### Reading text:
Inconsistent sounds about right... @bunjumun in the comments below mentioned recording your click onto track 4 and then quantise locking it so all the tracks recorded into your DAW in theory should be able to line up correctly. I'm yet to try it but sounds like the fix!
I just bought an 8track 488, its a bit weird, it will only do 4 tracks at once but like Zak says with a DAW you're not really that limited. You won't be able to plug in anything that needs balanced inputs of course but again just use an interface to get around that, you'll probably need phantom power anyway. But its Also great comments on this, so many helpful tips thanks to all.
It can seem near impossible to sync tracks from four track to DAW if you do them one by one. I have used cassette four tracks since 1987. I have owned four of them and still have three. Three ideas - - look into saving one of the four tracks for midi time code. Many four tracks include a special noise reduction mode that leaves it off of one track for midi or smpte. I learned this at a studio in 1990 but never really used it myself. - transfer the tracks in stereo pairs. So for instance, I have sent drums from cassette to DAW paired with each of the other three instruments. This way you can see the drums and line them up. Then of course mute or delete two of those drum tracks. This worked well when I only had a two input interface. - Now I have a four input interface and I have a Tascam similar to the one in this video. Mine is gray, from 1995 and I believe is the 424 Mk I. My unit has discrete outputs for each track, bypassing the 4-track mixer entirely. This is what I do with my old tapes now. Four track in Live and then I remix/mix in the DAW. Two other idea for people - - learn the lost art of (mono) track bouncing - so record onto Trk 1-3 and then bounce (submix) it to track 4. On all of my four track machines, I had the option to add another part while this was bouncing, so I would typically do a supporting percussion thing like tambourine or shaker. Then record new parts onto 1-2 and bounce to 3, again adding a new part as it bounces. I was able to get something like 12 tracks using that method and mixing is easy because most of it is already mixed. I also had a stereo workflow where I’d record in stereo (maybe a drum machine plus bass) and then bounce those to the other two tracks and add something, etc. The trick to this is being good an arranging (minimal) and mixing. I also had a workflow where I’d send to a stereo tape and then back. - somewhat related - noise reduction is your friend. Learn how to really use it. All too often I see people A/B without it and think it sounds better without. Learn how to record with it. Tascam uses dbx and Fostex used Dolby C. I liked dbx better myself but both introduce some nice compression, which I always include in my definition of “the tape sound” (some people say warm, but I am not so sure that is the right term). Look into how the Beatles did Sgt Pepper by bouncing between four tracks.

### Problem statement:
Using the comments on four-track recording, give a short answer to each of these:
1. Onto which track did @bunjumun mention recording the click?
2. How many tracks at once will the 8track 488 do?
3. Which noise reduction did Fostex use?

### Data segment:
0.1942, 0.9053], ["O", 0.7833, 0.1483, 0.5805], ["O", 0.0125, 0.4955, 0.4982], ["Al", 0.81, 0.379, 0.6962], ["O", 0.4964, 0.6061, 0.629], ["Al", 0.4261, 0.547, 0.6753], ["O", 0.6509, 0.3573, 0.7034], ["O", 0.5632, 0.8489, 0.6298], ["O", 0.4536, 0.3275, 0.5639], ["Al", 0.0109, 0.9594, 0.8467], ["Al", 0.423, 0.8508, 0.9136], ["O", 0.75, 0.6293, 0.7614], ["Al", 0.3866, 0.27, 0.8241], ["Er", 0.0633, 0.5304, 0.5664], ["O", 0.4648, 0.0488, 0.4978], ["Al", 0.8851, 0.2555, 0.6062], ["O", 0.4595, 0.5562, 0.8078], ["O", 0.3946, 0.11, 0.8261], ["O", 0.0139, 0.2578, 0.9518], ["Er", 0.6354, 0.6684, 0.9096], ["Al", 0.6528, 0.3032, 0.8176], ["O", 0.5572, 0.2521, 0.8611], ["O", 0.0567, 0.9133, 0.5964], ["O", 0.6591, 0.0626, 0.8924], ["O", 0.0963, 0.0523, 0.8819], ["O", 0.6231, 0.131, 0.9869], ["O", 0.5563, 0.4949, 0.8945], ["Al", 0.2215, 0.6571, 0.7043], ["Er", 0.9524, 0.0316, 0.5657], ["O", 0.6811, 0.9366, 0.7429], ["O", 0.8072, 0.3482, 0.8419], ["Al", 0.0242, 0.747, 0.7348], ["O", 0.0982, 0.1402, 0.724], ["O", 0.6634, 0.4432, 0.7887], ["Al", 0.7571, 0.1533, 0.921], ["O", 0.3799, 0.6979, 0.706], ["Er", 0.514, 0.8574, 0.7155], ["Al", 0.7215, 0.5364, 0.5661], ["Al", 0.4036, 0.6268, 0.7597], ["O", 0.1336, 0.1438, 0.4681], ["O", 0.0103, 0.6867, 0.7865], ["O", 0.2367, 0.1924, 0.9143], ["Al", 0.6173, 0.6008, 0.7922], ["Al", 0.6208, 0.33, 0.6471], ["Al", 0.099, 0.3202, 0.8194], ["O", 0.3934, 0.858, 0.4595], ["O", 0.8737, 0.547, 0.5613], ["O", 0.6039, 0.9548, 0.8244], ["Al", 0.8628, 0.1847, 0.8346], ["O", 0.2373, 0.2657, 0.8024], ["O", 0.2468, 0.608, 0.7601], ["O", 0.6109, 0.6329, 0.4634], ["Al", 0.3284, 0.3944, 0.5406], ["O", 0.9596, 0.7446, 0.9524], ["Al", 0.9773, 0.5801, 0.6627], ["Al", 0.3198, 0.3191, 0.9214], ["Al", 0.5194, 0.0701, 0.8602], ["Al", 0.7394, 0.0127, 0.7909], ["O", 0.4209, 0.9739, 0.6679], ["Al", 0.8807, 0.8191, 0.6282], ["O", 0.1945, 0.0146, 0.9607], ["O", 0.272, 0.8219, 0.6391], ["O", 0.7828, 0.8037, 0.8987], ["O", 0.6608, 0.6791, 0.5725], ["O", 0.5799, 0.8563, 0.934], ["O", 0.2713, 0.4356, 0.9546], ["Al", 0.7667, 0.6687, 0.7064], ["O", 0.7822, 0.705, 0.644], ["O", 0.2844, 0.3376, 0.4918], ["Er", 0.3796, 0.1513, 0.6376], ["O", 0.8819, 0.7907, 0.7169], ["O", 0.0556, 0.4639, 0.8038], ["O", 0.7917, 0.3212, 0.6443], ["O", 0.8169, 0.948, 0.6576], ["O", 0.2152, 0.0467, 0.6583], ["Al", 0.1356, 0.5973, 0.7989], ["O", 0.4206, 0.0253, 0.5873], ["O", 0.7873, 0.0159, 0.9551], ["O", 0.4673, 0.2898, 0.9459], ["O", 0.1327, 0.608, 0.9843], ["O", 0.2215, 0.2741, 0.6555], ["Al", 0.8762, 0.4193, 0.5212], ["O", 0.9684, 0.9941, 0.5004], ["O", 0.715, 0.4288, 0.5231], ["O", 0.7155, 0.3026, 0.9279], ["O", 0.998, 0.1669, 0.6281], ["O", 0.6649, 0.6814, 0.8374], ["Er", 0.6351, 0.2625, 0.5474], ["Al", 0.5755, 0.3462, 0.9071], ["O", 0.0465, 0.4688, 0.6332], ["Al", 0.9617, 0.1754, 0.7474], ["O", 0.2168, 0.4108, 0.5801], ["O", 0.019, 0.8138, 0.87], ["O", 0.8915, 0.5791, 0.8786], ["O", 0.2609, 0.6807, 0.494], ["O", 0.3714, 0.8778, 0.9817], ["Al", 0.2506, 0.0271, 0.9072], ["Al", 0.5596, 0.3928, 0.747], ["O", 0.5802, 0.184, 0.6304], ["O", 0.8716, 0.3626, 0.4633], ["O", 0.5166, 0.7428, 0.7751], ["O", 0.2619, 0.8619, 0.897], ["Al", 0.1385, 0.7913, 0.6106], ["O", 0.8967, 0.3054, 0.7311], ["O", 0.6821, 0.2024, 0.4858], ["Al", 0.1144, 0.1597, 0.6671], ["Al", 0.7178, 0.8096, 0.5463], ["Al", 0.2637, 0.9237, 0.6886], ["O", 0.472, 0.5077, 0.7282], ["O", 0.6198, 0.931, 0.549], ["O", 0.846, 0.5321, 0.6902]]}, "definitions": "The barrier for holes is the channel's valence edge less the insulator's, and that for electrons is the insulator's conduction edge less the channel's. By our own rule, the glass's valence edge passes over one filled level for every 20 anions, which in oxides usually puts it 0.2 to 0.7 eV under the highest, and with nitrogen can put it further. Its conduction edge passes over up to as many empty levels that are spread over fewer than ten atoms.", "run_times": ["r²SCAN and HSE06 on the channel's crystal in our DFT code (8 atoms): 227 s on 16 vCPUs (AMD EPYC).", "melt, quench and vibrations of the glass with PET-MAD, 6 runs (115 atoms): 2,138 to 3,420 s each on 4 vCPUs (AMD EPYC).", "r²SCAN relaxation of the glass in our DFT code, 6 runs (115 atoms): 118 to 234 s each on 16 vCPUs (AMD EPYC, Intel Xeon).", "levels of the glass in our DFT code, once with HSE06 and twice with dielectric-dependent PBE0, 6 runs (115 atoms): 159 to 412 s each on 16 vCPUs (AMD EPYC, Intel Xeon).", "melt and quench of the insulator on the channel with PET-MAD, 10 runs (244 atoms): 983 to 1,603 s each on 16 vCPUs (AMD EPYC, Intel Xeon).", "r²SCAN relaxation of the stack in our DFT code, 10 runs (244 atoms): 220 to 540 s each on 16 vCPUs (AMD EPYC, Intel Xeon)."]}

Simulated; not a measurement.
{"formula": "Ca3Mg2Zn9", "space_group": "Immm", "property": "relaxed structure and formation energy", "method": {"name": "r²SCAN", "program": "dft", "known_error": "On alloys and other crystals with few anions or none in our tests, it missed measured formation enthalpies by 0.05 eV per atom and volumes by 1.5% on average. Its competing phases and elements may have used any of our builds. Put on one zero, their energies agreed within 0.13 meV per atom in nine of ten, but about one magnetic run in fifty ended in another state."}, "notes": ["A learned potential took the relaxation's first steps, and DFT finished it. No distortion of lower symmetry was looked for, except any that an order of spins or orbitals brings, so the crystal may be unstable against one.", "The hull is built from a list of measured and predicted phases of these elements, in the same method. Most of those were relaxed by a learned potential and then loosely by DFT, which in a few left the potential's cell as it was.", "The states at the Fermi level are averaged over about 0.1 eV.", "A label such as Ca1 counts that element's sites, in the structure's order.", "The formation energy is relative to fcc Ca, hcp Mg and hcp Zn.", "Our list of phases has no other structure of this formula, so none was compared."], "structure": {"cell": {"a": 4.493, "b": 8.779, "c": 13.632}, "sites": [["Ca", "2a", 0, 0, 0], ["Ca", "4i", 0, 0, 0.2887], ["Mg", "4h", 0, 0.1869, 0.5], ["Zn", "2d", 0.5, 0, 0.5], ["Zn", "8l", 0, 0.2874, 0.1372], ["Zn", "8l", 0, 0.3544, 0.3315]], "relaxed_in": "r²SCAN", "before_relaxation": {"source": "a calculated one from the Alexandria database", "space_group": "Immm", "cell": {"a": 4.504, "b": 9.001, "c": 13.731}, "sites": [["Ca", "2a", 0, 0, 0], ["Ca", "4i", 0, 0, 0.2894], ["Mg", "4h", 0, 0.1886, 0.5], ["Zn", "2d", 0.5, 0, 0.5], ["Zn", "8l", 0, 0.2874, 0.1367], ["Zn", "8l", 0, 0.3557, 0.3324]]}}, "values": {"formation_energy_eV_per_atom": -0.263, "energy_above_hull_meV_per_atom": 6, "cohesive_energy_eV_per_atom": 1.9, "band_gap_eV": 0.0, "states_at_fermi_level_per_eV_per_atom": 0.35, "unenhanced_sommerfeld_coefficient_mJ_per_K2_per_mol_of_atoms": 0.84, "density_g_per_cm3": 4.68, "volume_Å3_per_atom": 19.2, "magnetic_order": "none", "dimensions_of_bonding": 3, "is_polar": false, "nearest_neighbours_Å": {"Zn–Zn": 2.56, "Mg–Zn": 2.73, "Ca–Zn": 3.06}, "neighbours": {"Ca1": "12 Zn (4 at 3.14 and 8 at 3.46 Å) and 4 Mg at 3.55 Å", "Ca2": "12 Zn at 3.06 to 3.26 Å and 2 Mg at 3.32 Å", "Mg": "8 Zn (2 at 2.73, 2 at 2.78 and 4 at 2.93 Å), 1 Mg at 3.28 Å and 4 Ca (2 at 3.32 and 2 at 3.55 Å)", "Zn1": "4 Zn at 2.64 Å and 4 Mg at 2.78 Å", "Zn2": "4 Zn (2 at 2.60, 1 at 2.64 and 1 at 2.71 Å), 2 Mg at 2.93 Å and 4 Ca (2 at 3.09, 1 at 3.14 and 1 at 3.26 Å)", "Zn3": "4 Zn (1 at 2.56, 2 at 2.60 and 1 at 2.71 Å), 1 Mg at 2.73 Å and 5 Ca (2 at 3.06, 1 at 3.17 and 2 at 3.46 Å)"}, "shortest_distances_of_other_pairs_Å": {"Ca–Ca": 3.94}, "lowest_mixture_of_other_formulas": [{"formula": "CaMgZn5", "space_group": "Pnma", "share_of_atoms": 0.571, "formation_energy_eV_per_atom": -0.263, "structure_is_from": "Alexandria"}, {"formula": "CaZn2", "space_group": "Imma", "share_of_atoms": 0.306, "formation_energy_eV_per_atom": -0.318, "structure_is_from": "the Materials Project"}, {"formula": "CaMg2Zn", "space_group": "Cmcm", "share_of_atoms": 0.122, "formation_energy_eV_per_atom": -0.175, "structure_is_from": "OQMD"}], "energy_above_that_mixture_meV_per_atom": 6}, "notes_on_the_results": {"notes": ["The relaxed crystal is itself among the listed phases, one from Alexandria.", "No lower state came from starting with parallel spins."]}, "run_times": {"relaxation_and_ground_state": ["The learned potential PET-MAD, first guess at the structure, which DFT may not use (14 atoms): 12 s on 4 vCPUs (Intel Xeon).", "r²SCAN single point, 5 runs (14 atoms): from 13 s (135 k-points, spin-polarised, light settings) to 34 s (324 k-points) on 4 vCPUs, summing to 96 s.", "r²SCAN relaxation, 2 runs (14 atoms): 25 s (135 k-points, 6 steps) and 51 s (324 k-points, 4 steps) on 4 vCPUs (Intel Xeon).", "r²SCAN single point with band energies (14 atoms, 189 k-points, bands at 135 k-points): 94 s on 4 vCPUs (Intel Xeon Platinum 8375C).", "Together these used 19 vCPU-minutes."]}}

### Response for this exercise:
1. Track 4.
2. Only 4.
3. Dolby C.